Growing subscriber base sustains Revenue growth

Airtel Africa recorded an 8.4% y/y growth in Revenue to US$1.6bn from US$1.5bn in H1 2020. Growth within the quarter remained strong, climbing higher by 6.0% q/q and 9.8% y/y. Revenue growth was driven by an impressive increase in total customer base which rose 10.4% y/y to 103.9m from 94.1m. The data customer base grew impressively recording upper bound double-digit growth of 17.7% to 31.9m from 27.1m. Across business segments, growth was broad-based with Mobile Money leading the way surging 46.5% y/y while Data Revenue was up 37.8% y/y. Voice Revenue grew the slowest at 3.2% y/y. Across regions, growth in Nigeria was the most impressive with Revenue growing by 23.2% y/y to US$640.0m. Also, East Africa Revenue was up 5.8% y/y to US$578.0m while the Rest of Africa region saw Revenue fall 6.5% y/y to US$426.0m.

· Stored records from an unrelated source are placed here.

First-principles data

formula	space group	theory	calculated band gap [eV]
Ag₃Au₅Se₄	P-1, No. 2	HSE06	1.65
Calculated properties

HSE06-D3//r2SCAN+rVV10 predicts that Ti(OMe)4 adsorbed on bare Si(100), with buckled dimers (p(2×2)) (adsorbed as the whole molecule, 0.85 per square nanometre) (remark: the same calculation in r2SCAN+rVV10 missed its lab check; counts from the monomer, though the vapour can be largely dimers) has an E_ad (negative values indicate attraction to the surface) of -2.75 eV.

binary-encounter-Bethe (BEB) theory on Hartree-Fock orbitals with an ωB97M-V threshold predicts that gaseous InMe(OH)2 (name: dihydroxo(methyl)indium) (remark: not checked against measurements) has a total electron-impact ionization cross section Q_ion(100 eV) of 10.1 Å², a total electron-impact ionization cross section Q_ion(200 eV) of 8.64 Å², a total electron-impact ionization cross section Q_ion(500 eV) of 5.42 Å² and a total electron-impact ionization cross section Q_ion(1000 eV) of 3.39 Å².

optB88-vdW//rev-vdW-DF2 predicts that the Langmuir–Hinshelwood step H* + Sc(CH3CH(CH2)CH3)Br2* → CH3CH(CH3)CH3* + ScBr2* on Al3Sc(111) (Al/Sc-terminated) (remark: the same calculation in rev-vdW-DF2 missed its lab check; the saddle is only one stage's, and another may be higher; DFT didn't follow the whole path) has a ΔE‡ from the separately adsorbed reactants of 0.78 eV.

scalar-relativistic MP2 gives an isolated neutral Re–Hg atom pair (lowest-energy state found, classical scattering from the repulsive branch, as a function of c.m. collision energy) (remark: not checked against measurements; less sure, as one determinant describes the pair poorly) a σ_m at 100 eV of 5.82 Å² and a σ_m at 300 eV of 3.81 Å².

r²SCAN gives Co at an interstitial site in 4H-silicon carbide (N↑ − N↓ equivalent to 1 μB at q = 0 and 0 μB at q = -1) (remark: one charge is never the lowest (negative U); from an extrapolated curve; such barriers missed their lab check, and real ones can be far lower) a hole capture barrier E_b (classical, CCD, initial charge state q = -1) of 0.99 eV.

HSEsol predicts that H at an interstitial site neighboring a Mg-on-Al substitution in aluminum nitride (ground-state configuration in each charge state) (remark: the pair may not be bound; not checked against measurements) has a charge-state transition level (0/-2) referenced to the VBM of 4.02 eV, a ∂(ε(0/-2) − E_VBM)/∂P of 8 meV/GPa and a pressure coefficient of the (0/-2) transition level relative to the conduction band, as depth below the CBM of 35 meV/GPa.

TASK on r2SCAN geometries gives SiGe (F-43m) with Al on 3.12% of the Ge sites (7.3×10²⁰ cm⁻³) (ordered alloy, periodic array of neutral dopants, at the undoped r2SCAN lattice, no spin-orbit coupling) (remark: the same calculation in HSE06 missed its lab check) a calculated shift in band-gap energy when the undoped host is given as many holes, balanced by a uniform negative background charge of 0.018 eV, a hole effective mass from the plasma frequency (undoped host in jellium, same p) of 0.294 m0 and an unscreened plasma energy of the pristine host with as many holes and a uniform compensating background charge of 1.85 eV.

PBEsol ΔSCF on r2SCAN+rVV10 geometries predicts that an O atom (in C6H15O3Ti; bonded to C and Ti) of the adsorbed product of the step O-Ti(OiPr)3* + H2O → O-Ti(OH)(OiPr)2* + iPrOH (earlier: Ti(OiPr)4 binds at O-H and loses OiPr as iPrOH) on hydroxylated anatase TiO2 (001) facet with 4.7 singly coordinated OH groups per nm² (areal coverage of 0.78 per square nanometer) (remark: not checked against measurements; the real surface's full reconstruction is left out; the product may have lower forms) has a core-level O 1s binding-energy shift (relative to O bonded to C and Ti in gaseous Ti(OiPr)4) of 0.05 eV.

Operation efficiency sustained on sub-inflationary OPEX growth

Total business expenses grew but at a slower rate to Revenue, growing at a sub-inflationary rate of 5.7% y/y to US$931.0m for H1 2020 from US$881.0m in H1 2019. Consequently, EBITDA grew impressively by 10.9% y/y to US$719.0m in H1 2020 from US$649.0m in H1 2019. We like to note a modest improvement in operating efficiency evidenced in EBITDA margin expansion of 0.9ppt to 43.8%.

Lower leverage…Good Cheer

The sticking point of concern for us on Airtel Africa has been the high leverage of the company. However, the company has taken significant efforts at deleveraging its books during this financial period. Net Debt to EBITDA was down to 2.3x as at H1 2020 as against 5.1x as at H1 2019. This was evident in the 50.4% y/y decline in Net Debt to US$3.2bn as at H1 2020 from US$6.4bn in H1 2019. Against this backdrop, Net finance costs edged lower by 32.0% y/y to US$148.0m for H1 2020 from US$218.0m in H1 2019. Consequent on this, Profit before tax surged 159.0% y/y to US$228.0m for H1 2020.

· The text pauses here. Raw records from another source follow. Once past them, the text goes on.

crystal	space group	method	volume [Å³/atom]	experiment
lithium calcium antimonide LiCa2Sb	P6_3/mmc	PBE	31.9	-
strontium ruthenium copper arsenide Sr2RuCu3As4	C222	r2SCAN	19.7	-
NaTi2O4	Imma	r2SCAN	11.3	NaTi2O4 (Pnma): volume 10.51 Å³/atom (diffraction)
KCuZrS3	Cmcm	r2SCAN	21.6	-
Sr3Al2Bi4 intermetallic	C2/c	PBE	35.5	-
uranium tantalum silicide UTa5Si3	C222	PBE	16.9	-
erlichmanite (osmium disulfide)	-	PBE	15.1	volume 14.79 Å³/atom (diffraction)
niobium selenide Nb2Se	C2/m	r2SCAN	18.8	volume 18.51 Å³/atom (diffraction)
YbCN2	R-3m	r²SCAN+rVV10	14.0	-
rubidium titanium fluoride RbTiF5	P6_3/m	r²SCAN+U	16.8	-
Na3PO4 (trisodium phosphate)	Pmn2_1	r2SCAN	13.6	-
potassium iron nitride KFe2N2	I4/mmm	r2SCAN	13.7	-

Crystal; Space group; Case; Theory; Result
zinc silicon nitride; #156; -; PBE; enthalpy of formation -0.6 eV per atom
ordered ZnS0.5Se0.5; #115; (100) in-plane biaxial strain of -1.5%; PET-MAD-S 1.6 (machine-learned potential); "strain-induced change in total energy 3.908 meV/atom; average in-plane stress (tensile positive) -2.002 GPa"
Calculated properties

Crystal; Symmetry; Theory; Result
BeSeO3·H2O; P2_12_12_1, orthorhombic; HSE06; "high-frequency dielectric constant 2.71; index of refraction (n) 1.65; refractive index anisotropy (Δn) 0.092; normal-incidence reflectivity from ε∞ 0.060; electronic contribution to the polarizability 7.14 Å³ per formula unit"
Sr3Ga2N4; Pnna; r²SCAN; "high-frequency dielectric constant 5.53; vibrational part of the static dielectric constant 16.4; index of refraction (n) 2.35; refractive index anisotropy (Δn) 0.123; normal-incidence reflectivity from ε∞ 0.163; electronic contribution to the polarizability 20.9 Å³ per formula unit"
Y2Mo2O7; I4_1/a, tetragonal; PBEsol+U; "high-frequency dielectric constant 6.01; vibrational part of the static dielectric constant 23.4; index of refraction (n) 2.45; refractive index anisotropy (Δn) 0.009; normal-incidence reflectivity from ε∞ 0.177; electronic contribution to the polarizability 20.1 Å³ per formula unit"
CoSeO3·H2O; P2_1/c, monoclinic; r²SCAN+U+rVV10 and HSE06; "high-frequency dielectric constant 3.13; vibrational part of the static dielectric constant 3.12; index of refraction (n) 1.77; refractive index anisotropy (Δn) 0.151; normal-incidence reflectivity from ε∞ 0.077; electronic contribution to the polarizability 8.56 Å³ per formula unit"
weberite-type Ag2CoGaF7; -; HSE06; "high-frequency dielectric constant 2.46; index of refraction (n) 1.57; refractive index anisotropy (Δn) 0.010; normal-incidence reflectivity from ε∞ 0.049; electronic contribution to the polarizability 11.4 Å³ per formula unit"
pyrochlore Hg2Ni2OF6; -; r²SCAN+U and HSE06; "high-frequency dielectric constant 3.22; vibrational part of the static dielectric constant 5.10; index of refraction (n) 1.79; refractive index anisotropy (Δn) 0.000; normal-incidence reflectivity from ε∞ 0.081; electronic contribution to the polarizability 14.1 Å³ per formula unit"
Rb2Zr3OF12; R-3m, rhombohedral; HSE06; "high-frequency dielectric constant 2.42; index of refraction (n) 1.55; refractive index anisotropy (Δn) 0.026; normal-incidence reflectivity from ε∞ 0.047; electronic contribution to the polarizability 19.7 Å³ per formula unit"
TlGdTe2; R-3m; r²SCAN+rVV10 and PBEsol; "high-frequency dielectric constant 11.2; vibrational part of the static dielectric constant 10.8; index of refraction (n) 3.34; refractive index anisotropy (Δn) 0.028; normal-incidence reflectivity from ε∞ 0.291; electronic contribution to the polarizability 25.5 Å³ per formula unit"
BaAg(SeO4)2; P-1, triclinic; HSE06; "high-frequency dielectric constant 3.48; index of refraction (n) 1.87; refractive index anisotropy (Δn) 0.284; normal-incidence reflectivity from ε∞ 0.091; electronic contribution to the polarizability 19.1 Å³ per formula unit"
BaGaAlS4; P4/nbm, tetragonal; HSE06; "high-frequency dielectric constant 4.28; index of refraction (n) 2.07; refractive index anisotropy (Δn) 0.125; normal-incidence reflectivity from ε∞ 0.121; electronic contribution to the polarizability 22.2 Å³ per formula unit"
Na4IrO4; I4/m, tetragonal; HSE06; "high-frequency dielectric constant 3.52; index of refraction (n) 1.87; refractive index anisotropy (Δn) 0.328; normal-incidence reflectivity from ε∞ 0.093; electronic contribution to the polarizability 12.9 Å³ per formula unit"
CoZrSbO6; P4_2nm, tetragonal; HSE06; "high-frequency dielectric constant 4.92; index of refraction (n) 2.22; refractive index anisotropy (Δn) 0.060; normal-incidence reflectivity from ε∞ 0.143; electronic contribution to the polarizability 14.1 Å³ per formula unit"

Interim dividend declared…Dividend yield of 3.5%

Airtel Africa was able to declare an interim dividend to investors in line with the company policy of a dividend payout of 80.0% if Net Debt to EBITDA prints at 2.5x or below. The company declared a dividend of US$0.03 (N10.86) per share which implies a dividend yield of 3.5% based on last Friday’s closing price of N308.

Overall view – Efficient Operations, Sustained Growth, Solid Company

Overall, we are very impressed with the numbers posted by the company. Key operating metrics, particularly on the subscriber base, continue to climb, the company has sustained efficiency while Revenue from growth supporting business units continue to accelerate. What impresses us the most is the significant decline in leverage level which is significantly healthy for profits. Going forward, we remain very optimistic about the company’s future growth which should result in better returns for investors.